And something simpler here for you;
How do we know more CO2 is causing warming?
Climate sensitivity
As the name suggests, climate sensitivity is an estimate of how sensitive the climate is to an increase in a radiative forcing. The climate sensitivity value tells us how much the planet will warm or cool in response to a given radiative forcing change. As you might guess, the temperature change is proportional to the change in the amount of energy reaching the Earth's surface (the radiative forcing), and the climate sensitivity is the coefficient of proportionality:
dT = λ*dF
Where 'dT' is the change in the Earth's average surface temperature, 'λ' is the climate sensitivity, usually with units in Kelvin or degrees Celsius per Watts per square meter (°C/[W/m2]), and 'dF' is the radiative forcing.
So now to calculate the change in temperature, we just need to know the climate sensitivity. Studies have given a possible range of values of 2-4.5°C warming for a doubling of CO2 (IPCC 2007). Using these values it's a simple task to put the climate sensitivity into the units we need, using the formulas above:
λ = dT/dF = dT/(5.35 * ln[2])= [2 to 4.5°C]/3.7 = 0.54 to 1.2°C/(W/m2)
Using this range of possible climate sensitivity values, we can plug λ into the formulas above and calculate the expected temperature change. The atmospheric CO2 concentration as of 2010 is about 390 ppmv. This gives us the value for 'C', and for 'Co' we'll use the pre-industrial value of 280 ppmv.
dT = λ*dF = λ * 5.35 * ln(390/280) = 1.8 * λ
We both know that you don't understand that at all rocks, but the glaring error there is an assumed forcing and an assumed climate sensitivity. We don't know what the climate sensitivity is, therefore your so called proof is nothing more than an unverifiable assumption.
Lets pretend for a second that you actually do understand what you posted. If that is the case, then lets assume that you understand the ideal gas law which is even simpler than what you posted.
PV=nRT where P = the pressure of a gas, V = the volume of a gas, n = the amount of a gas ( the number of molecules), R = the universal gas constant, and T = the temperature of the gas.

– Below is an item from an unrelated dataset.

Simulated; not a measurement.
{"material": "ZrO2 with Gd on 6.25% of the cation sites, Ga on 6.25% of the cation sites and compensating vacancies on 3.12% of the O sites, stress-free", "series": ["ZrO2 with 2 X on cation sites, 2 Ga on cation sites and 2 anion vacancies, in a cell of 32 formula units, stress-free: the element X changes", "Fluorite oxides with 2 Gd on cation sites, 2 Ga on cation sites and 2 anion vacancies, in a cell of 32 formula units, stress-free: the host changes", "ZrO2 with n Gd on cation sites, n Ga on cation sites and n anion vacancies, in a cell of 32 formula units, stress-free: the number n changes"], "method": "Plane-wave PAW DFT in our DFT code, with static nuclei, in a neutral periodic cell of 32 formula units, Zr28Gd2Ga2O62. Structures were searched with the learned potential PET-MAD, which also proposed the steps, and relaxed on r²SCAN+rVV10's forces at the k-point (¼, ¼, ¼). Values in r²SCAN, PBEsol and LDA are each relaxed again in that functional, on its own lattice, and HSE06's are single points on the r²SCAN+rVV10 structures. Energies, gaps and charges are taken on four k-points that include Γ, after a search for lower electronic states, which also tries spin in the main method, and in the others if the gap is narrow. A gap is between the last filled and the first empty level there, a defect's included. The smooth cutoff is centred at 570 eV, or 510 eV in HSE06. The cell's edges are free and its angles held. The polar phase's long axis is a, its polar and spacer layers alternate along b, and its polar axis is c. Space groups are those of the pure oxides. The starting state was tested for a plateau by relaxing its atoms further, towards 0.001 eV/Å, and then its cell if they moved, and any fall of over 0.5 meV per formula unit was kept. The reversed states and any minimum on a route weren't tested so. The cations are in one fixed quasi-random arrangement. The 4f shell of Gd is held in the core. Coordinations are Hoppe's effective ones, with their weighted bond lengths. The dopants' and vacancies' sites aren't searched again in the reversed state, so it can differ in energy. Uniform reversal is a climbing elastic band on which the rows of anions along c are held in step, as is the ions' net shift along a and b. The atoms are otherwise free. A barrier is its top over the starting state. That top wasn't tested for a second unstable direction, so a lower way may lie beside it. The polarisation is half the charge that a reversal moves along c, by Berry phases. Those phases, and the images' and the reversed state's energies, are at (¼, ¼, ¼). The steepest slope is the field along c at which the band's own path would run downhill throughout. Nothing is relaxed in a field, so it only estimates the intrinsic coercive field. Real films switch by nuclei and moving walls, at lower fields.", "known_errors": ["The checks against measurements give mean differences, for r²SCAN+rVV10 unless another method is named. Our marks were set beforehand. A value's is in brackets, and changes between compositions or stresses have to be within 50% of their size, with 80% going the right way.", "The polarisation by the tetragonal route, against spontaneous ones inferred from Y-doped HfO2 films: 12% off on 3 values (mark 20%). This met our marks.", "That polarisation, against √3 times the remanent one of (111) HfO2 films with Ce, Y or Zr: 2.1 times as large on 5 values (mark 20%); the changes are 46% off; 2 of 2 go the right way. This missed our marks. A remanent value counts only the part of a film that is polar and switches.", "The steepest slope of a uniform reversal's energy against its polarisation, on the route where it's least, against the coercive fields along c of (111) HfO2 films with Ce, Y or Zr: 7.7 times as large on 5 values (mark 50%). This missed our marks. Films switch by nuclei and moving walls.", "Barriers have no measured values. Other dopants weren't checked, nor the effects of vacancies or strain.", "VASP's r²SCAN+rVV10 differs by 4% on 22 barriers (of 74 meV per formula unit on average).", "In undoped crystals, on 24 barriers (of 106 meV per formula unit on average), the differences from the RPA are 5% for r²SCAN+rVV10, 7% for r²SCAN, 5% for PBEsol, 9% for LDA and 12% for HSE06.", "In 49 random cases, a repeat from another seed changed the uniform barriers by 1.5% on average, and 36 meV per formula unit at most (and 12 more had a value in only one of the two runs). The free path is searched twice, the second time harder, and the lower sound one is kept. In those repeats, which had one search each and their own starting states, its barriers differed by 10.1% on average, and 42 meV per formula unit at most (and 2 more had a value in only one of the two runs), so a lower path may remain.", "Our DFT code warns that the Berry phases' mesh is coarse, but 2×2×4 k-points changed 15 polarisations by 0.3% at most.", "Another quasi-random arrangement of the dopants changed 48 uniform barriers by 11% on average, and 37 meV per formula unit at most."], "doubts": ["Some of these results are doubtful; see the notes after them."], "starting_state": {"r²SCAN+rVV10": {"a_b_c_A": [5.272, 5.074, 5.116], "volume_per_cation_site_A3": 34.22, "by_element": {"Gd": {"coordination": 6.7, "bond_A": 2.306, "bader_charge_e": 2.21}, "Zr": {"coordination": 6.5, "bond_A": 2.138, "bader_charge_e": 2.68}, "Ga": {"coordination": 4.9, "bond_A": 1.957, "bader_charge_e": 1.99}, "O": {"coordination": 3.3, "bond_A": 2.13, "bader_charge_e": -1.35}}, "mean_anion_shifts_from_fluorite_A": {"tetragonal_along_a": 0.342, "polar_along_c": 0.241, "antipolar_along_c": 0.243}}, "gap_eV": {"r²SCAN+rVV10": 3.99, "HSE06": 5.11}}, "uniform_reversal": {"by the tetragonal structure": {"motion": "The threefold oxygens go back through their fluorite sites, and the same layers end polar.", "no_band_to_a_reversed_state": "In r²SCAN+rVV10 the reversed state relaxed to a structure nearer to the tetragonal phase. It ended 0.21 Å rms from the pure tetragonal phase, with 0 atoms over 0.7 Å from its sites, and 15% of the way to the polar phase.", "barrier_to_the_tetragonal_phase_meV_per_formula_unit": {"r²SCAN+rVV10": 1.7, "HSE06": 0.1}, "r²SCAN+rVV10": {"tetragonal_minimum": "yes", "anions'_mean_travel_against_the_cations_A": 0.191, "effective_charge_of_an_anion_over_that_travel_e": -1.94, "images": {"charge_switched_uC_per_cm2": [0.0, 4.3, 8.5, 15.1, 20.9, 27.1, 33.6], "energy_meV_per_formula_unit": [0.0, 1.2, 1.8, 0.4, -3.1, -10.1, -14.1], "largest_force_left_eV_per_A": 0.08}}, "top": {"r²SCAN+rVV10": {"a_b_c_A": [5.258, 5.092, 5.119], "volume_per_cation_site_A3": 34.27, "by_element": {"Gd": {"coordination": 6.9, "bond_A": 2.319, "bader_charge_e": 2.21}, "Zr": {"coordination": 6.4, "bond_A": 2.136, "bader_charge_e": 2.68}, "Ga": {"coordination": 4.3, "bond_A": 1.91, "bader_charge_e": 1.98}, "O": {"coordination": 3.2, "bond_A": 2.126, "bader_charge_e": -1.35}}, "mean_anion_shifts_from_fluorite_A": {"tetragonal_along_a": 0.323, "polar_along_c": 0.191, "antipolar_along_c": 0.178}}, "gap_eV": {"r²SCAN+rVV10": 4.06, "HSE06": 5.18}}}, "with the layers changing roles": {"motion": "The spacer layers turn polar as the polar ones turn into spacers. Halfway is the Pbcn structure, or the tetragonal one where the antipolar shift vanishes.", "no_band_to_a_reversed_state": "In r²SCAN+rVV10 the reversed state relaxed to a structure nearer to the tetragonal phase. It ended 0.29 Å rms from the pure tetragonal phase, with 1 atom over 0.7 Å from its sites, and 23% of the way to the polar phase."}, "across the cation planes": {"motion": "The threefold oxygens go on through a plane of cations, by the Pbcm structure. That moves charge the opposite way to the other two routes.", "no_band_to_a_reversed_state": "In r²SCAN+rVV10 the reversed state relaxed to a structure nearer to the tetragonal phase. It ended 0.23 Å rms from the pure tetragonal phase, with 0 atoms over 0.7 Å from its sites, and 13% of the way to the antipolar phase."}}, "notes_on_the_results": {"doubts": ["In LDA, the polar phase relaxed to a structure nearer to the tetragonal phase. It ended 0.21 Å rms from the pure tetragonal phase, with 0 atoms over 0.7 Å from its sites, and 16% of the way to the polar phase."]}, "run_times": ["tighter r²SCAN+rVV10 relaxations of the phases in our DFT code, 12 runs (94 atoms): 49 to 174 s each on 8 vCPUs (AMD EPYC, Intel Xeon).", "one route's r²SCAN+rVV10 relaxations and elastic bands in our DFT code, with starts and steps from PET-MAD, 3 runs (94 atoms): 621 to 2,075 s each on 8 vCPUs (Intel Xeon).", "r²SCAN+rVV10 single points in our DFT code, with a search for lower electronic states and Bader charges (94 atoms): 1,460 s on 8 vCPUs (Intel Xeon).", "the phases, bands and saddle relaxed again in r²SCAN, in our DFT code, with steps from PET-MAD (94 atoms): 208 s on 8 vCPUs (AMD EPYC).", "tighter r²SCAN relaxations of the phases in our DFT code (94 atoms): 197 s on 8 vCPUs (Intel Xeon).", "r²SCAN single points in our DFT code, with a search for lower electronic states (94 atoms): 321 s on 8 vCPUs (Intel Xeon).", "the phases, bands and saddle relaxed again in PBEsol, in our DFT code, with steps from PET-MAD (94 atoms): 166 s on 8 vCPUs (Intel Xeon).", "tighter PBEsol relaxations of the phases in our DFT code (94 atoms): 417 s on 8 vCPUs (Intel Xeon).", "PBEsol single points in our DFT code, with a search for lower electronic states (94 atoms): 201 s on 8 vCPUs (AMD EPYC 9755).", "the phases, bands and saddle relaxed again in LDA, in our DFT code, with steps from PET-MAD (94 atoms): 389 s on 8 vCPUs (Intel Xeon).", "tighter LDA relaxations of the phases in our DFT code (94 atoms): 156 s on 8 vCPUs (Intel Xeon).", "LDA single points in our DFT code, with a search for lower electronic states (94 atoms): 377 s on 8 vCPUs (Intel Xeon).", "HSE06 single points in our DFT code, with a search for lower electronic states (94 atoms): 1,607 s on 16 vCPUs (Intel Xeon).", "r²SCAN+rVV10 single points in our DFT code, with a search for lower electronic states and Berry phases (94 atoms): 434 s on 8 vCPUs (Intel Xeon).", "r²SCAN+rVV10 single points in our DFT code, with a search for lower electronic states, 2 runs (94 atoms): 265 to 411 s each on 8 vCPUs (Intel Xeon)."]}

Look closely at the equation. Note the = sign. That means that the two sides must remain equal, therefore a change in any one, or more than one of them will result in changing values across the board. P and V are inversely proportional so an increase in pressure will result in a decrease of volume and vise versa.
If you increase either P or V without reducing the other one will require an increase in n, or the gas constant which has a relation to gravity, or T. nRT will then equal PV.
According to the ideal gas law, it isn't possible for PV to not equal nRT and you can't hold P steady while increasing T and V equally but reducing n.
If more greenhouse gasses lead to a higher T, which causes V to rise, then the reduced n must result in a lower V which must result in a lower T.
Explain how to get around that problem within the framework of the greenhouse hypothesis.